ROC vs Precision-recall
Post date: Jan 07, 2015 7:28:44 AM
This blog is about the demystification of the two most popular measures for detection performance in statistics: ROC (receiver operation curve) and precision-recall.
The difference between the two is in how they value negative examples (both true and false negative) [1]: ROC value true negative, while precision-recall does not. While ROC is easier to comprehend, precision-recall is especially useful for applications where true negative
is dominant but of limited/no interest, i.e. rare event applications. The precise mathematical definitions used by the two curves are given as follows.
ROC
True detection (true positive) = P(D = 1|H = 1)

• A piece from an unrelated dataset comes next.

{"compound": "hexagonal SrNiO3", "space_group": "P63/mmc", "system": "-1.5% uniaxial strain along [1-100]", "method": "HISS", "theoretical direct gap E_g,dir [eV]": 3.847}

False alarm (false positive) = P(D = 1| H = 0)
Precision-Recall
Recall = P(D = 1| H = 1) (thus same as true detection)
Precision = P(H = 1| D = 1)
where D is the decision variable and H is the true hypothesis [2]. For more lengthy argument, see [3].
[1] https://www.kaggle.com/forums/f/15/kaggle-forum/t/7517/precision-recall-auc-vs-roc-auc-for-class-imbalance-problems
[2] https://stats.stackexchange.com/questions/7207/roc-vs-precision-and-recall-curves/7210#7210?newreg=86ae1da65a774568add2ce6fab23aca0
[3] https://www.biostat.wisc.edu/~page/rocpr.pdf